■ **Problem statement**:
In the listing below, a line holding "theoretical E<sub>g</sub> 3.3" and a line holding "theoretical E<sub>g</sub> 2.6" mark the range. Retype both exactly, with all lines between them.

■ **Data for this task**:
compound  space group  case  theory  remark  result  experimental value
Ca3SiO  Imma  -  hybrid DFT (HSE06)  -  cell length a 6.645 Å; cell parameter along the b axis 9.400 Å; c-axis length 6.667 Å; theoretical density 2.621 g/cm3; avg. NN distance r<sub>NN</sub> 2.508 Å; average distance from Si to its 12 nearest neighbors 3.329 Å  a = 6.668, b = 9.43, c = 6.668 Å (single crystal, 295 K, single-crystal XRD, on the paper's own axes)
Cu<sub>3</sub>Nb  P4/mmm  -  LDA+SOC  -  density of states N(E) averaged over approximately E<sub>F</sub> ± 0.2 eV 0.534 states/eV per atom; Fermi-surface average of v<sub>F</sub> 5.185 10⁵ m/s  -
SSe<sub>4</sub>Zn<sub>5</sub>  I-4  -  PET-OMat-S (machine-learned potential)  without LO-TO splitting  highest Γ-point phonon frequency 280 cm^-1  -
Cu<sub>5</sub>Ga  Cmmm  -  rVV10  -  density of states N(E) averaged over approximately E<sub>F</sub> ± 0.2 eV 0.311 states/eV per atom  -
Ge<sub>2</sub>PdRuSr  I-4m2  -  AM05  -  volume per atom 19 Å^3/atom  -
Mo2Ru3Cu2Rh  Amm2  -  DFT (PBEsol)  -  density of states N(E) averaged over approximately E<sub>F</sub> ± 0.2 eV 0.707 states/eV per atom; Hill-averaged shear modulus G<sub>H</sub> 121.1 GPa; polycrystalline Young's modulus (Hill) 317.8 GPa; ν<sub>VRH</sub> 0.312; longitudinal wave velocity of the polycrystalline aggregate 6.273 km s⁻¹; transverse elastic wave velocity in the polycrystal 3.280 km s⁻¹  -
CTaZr  P31m  -  vdW-DF-cx  -  volume per atom 15 Å^3/atom  -
magnesium metasilicate  C2/m  -  DFT (r2SCAN)  -  cell length a 12.50 Å; cell parameter along the b axis 2.891 Å; c-axis length 5.593 Å; theoretical density 3.355 g/cm3; avg. NN distance r<sub>NN</sub> 1.696 Å; β (conventional cell) 100.5 deg  MgSiO3 (enstatite, Pbca): density = 3.19 g/cm³ (initial density before shock)
Au<sub>5</sub>Mn  P-62m  under 3 GPa  PBEsol+SOC  -  density of states N(E) averaged over approximately E<sub>F</sub> ± 0.2 eV 0.423 states/eV per atom; highest spin moment of any atom 3.974 Bohr magnetons; highest atom-resolved orbital moment m<sub>L</sub> in absolute value 0.064 Bohr magnetons  -
Ca4Cd4Si3Ge  I4mm  -  hybrid DFT (HSE06)  -  formation energy from the elements -0.4 eV atom⁻¹  -
BaLaNi2Ru2Ge4  C222  -  hybrid DFT (HSE06)  -  theoretical E<sub>g</sub> 0.0 eV  -
BaAuIn3  I4mm  -  HISS  without LO-TO splitting  highest Γ-point phonon frequency 149 cm^-1  -
Hg<sub>2</sub>Mg<sub>3</sub>Te<sub>6</sub>Zn  P3m1  -  PET-MAD-S 1.6 (machine-learned potential)  -  min. optical phonon freq. at Γ (imag. as negative) 17.85 cm^-1; lattice thermal conductivity at room temperature, averaged over x, y and z 1.990 W m⁻¹ K⁻¹; lattice thermal conductivity perpendicular to the c axis at room temperature 2.369 W m⁻¹ K⁻¹; κ<sub>ph</sub> ∥ c at room temperature 1.232 W m⁻¹ K⁻¹; orientation-averaged phonon thermal conductivity at room temperature for isotopically pure material 2.030 W m⁻¹ K⁻¹  -
Zr6ScGa2O3  C2/m  -  BEEF-vdW  -  theoretical E<sub>g</sub> 0.0 eV  -
GeSi  P-6m2  -  DD-r2SCANH  -  theoretical min. direct gap 1.310 eV  -
AuCuGeHgS<sub>4</sub>  I-4  -  DFT (r2SCAN)  without LO-TO splitting  highest Γ-point phonon frequency 354 cm^-1  -
Ag<sub>2</sub>Al<sub>3</sub>Ta  P4mm  -  MACE-MPA-0 (machine-learned potential)  -  volume per atom 17 Å^3/atom  -
Br<sub>4</sub>Na<sub>2</sub>Pb  Cmmm  -  DFT-LDA  -  hole effective mass (harmonic mean over directions) 1.268 m_e  -
NaLi2LaBi2  P-3m1  -  DFT (PBEsol)  -  C<sub>33</sub> 63.04 GPa; C<sub>44</sub> 32.15 GPa; ν<sub>VRH</sub> 0.186; longitudinal wave velocity of the polycrystalline aggregate 3.431 km s⁻¹; transverse elastic wave velocity in the polycrystal 2.130 km s⁻¹; θ<sub>D</sub> from elastic constants 238.6 K  -
Rb5NaO2Te  P4/mmm  -  DFT (PBEsol)  -  volume per atom 35 Å^3/atom  -
Cs<sub>3</sub>NbO<sub>2</sub>S<sub>2</sub>  Imm2  -  PBE0-1/3  -  theoretical E<sub>g</sub> 5.3 eV  -
Cd<sub>2</sub>Cl<sub>3</sub>I<sub>3</sub>  C2  -  hybrid DFT (HSE06)  -  theoretical E<sub>g</sub> 3.3 eV  -
Cu<sub>2</sub>P<sub>5</sub>SbTi<sub>4</sub>  Fmm2  -  PET-OMAD-S (machine-learned potential)  -  bulk elastic modulus 132 GPa  -
CsRb2KF4  Imm2  on the lattice of CsRb2AgF4  DFT (r2SCAN)  -  min. optical phonon freq. at Γ (imag. as negative) -71.64 cm^-1; average ε<sub>∞</sub> 2.134; orientationally averaged refractive index in the long-wavelength limit 1.461  -
Cd<sub>4</sub>MgS<sub>5</sub>  I-4  -  hybrid DFT (HSE06)  -  theoretical E<sub>g</sub> 2.6 eV  -
O<sub>2</sub>PbSr  Pmc2<sub>1</sub>  -  r2SCAN+rVV10  -  hole effective mass (harmonic mean over directions) 0.407 m_e; frequency of the highest optical mode at Γ in the computed cell 377.9 cm^-1  -
AlLi<sub>2</sub>LuO<sub>4</sub>  I-42m  -  PET-OMAD-S (machine-learned potential)  doubtful: it relaxed to a cell whose proportions differ from the given one's by over 8%  C<sub>44</sub> 56.59 GPa; ν<sub>VRH</sub> 0.261; longitudinal wave velocity of the polycrystalline aggregate 5.261 km s⁻¹; transverse elastic wave velocity in the polycrystal 2.990 km s⁻¹; θ<sub>D</sub> from elastic constants 450.0 K  -
strontium acetylide  C2/m  -  PET-MAD-S 1.6+D3(BJ) (machine-learned potential)  -  min. optical phonon freq. at Γ (imag. as negative) 73.85 cm^-1  -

■ **Reply to the task**:
Cd<sub>2</sub>Cl<sub>3</sub>I<sub>3</sub>  C2  -  hybrid DFT (HSE06)  -  theoretical E<sub>g</sub> 3.3 eV  -
Cu<sub>2</sub>P<sub>5</sub>SbTi<sub>4</sub>  Fmm2  -  PET-OMAD-S (machine-learned potential)  -  bulk elastic modulus 132 GPa  -
CsRb2KF4  Imm2  on the lattice of CsRb2AgF4  DFT (r2SCAN)  -  min. optical phonon freq. at Γ (imag. as negative) -71.64 cm^-1; average ε<sub>∞</sub> 2.134; orientationally averaged refractive index in the long-wavelength limit 1.461  -
Cd<sub>4</sub>MgS<sub>5</sub>  I-4  -  hybrid DFT (HSE06)  -  theoretical E<sub>g</sub> 2.6 eV  -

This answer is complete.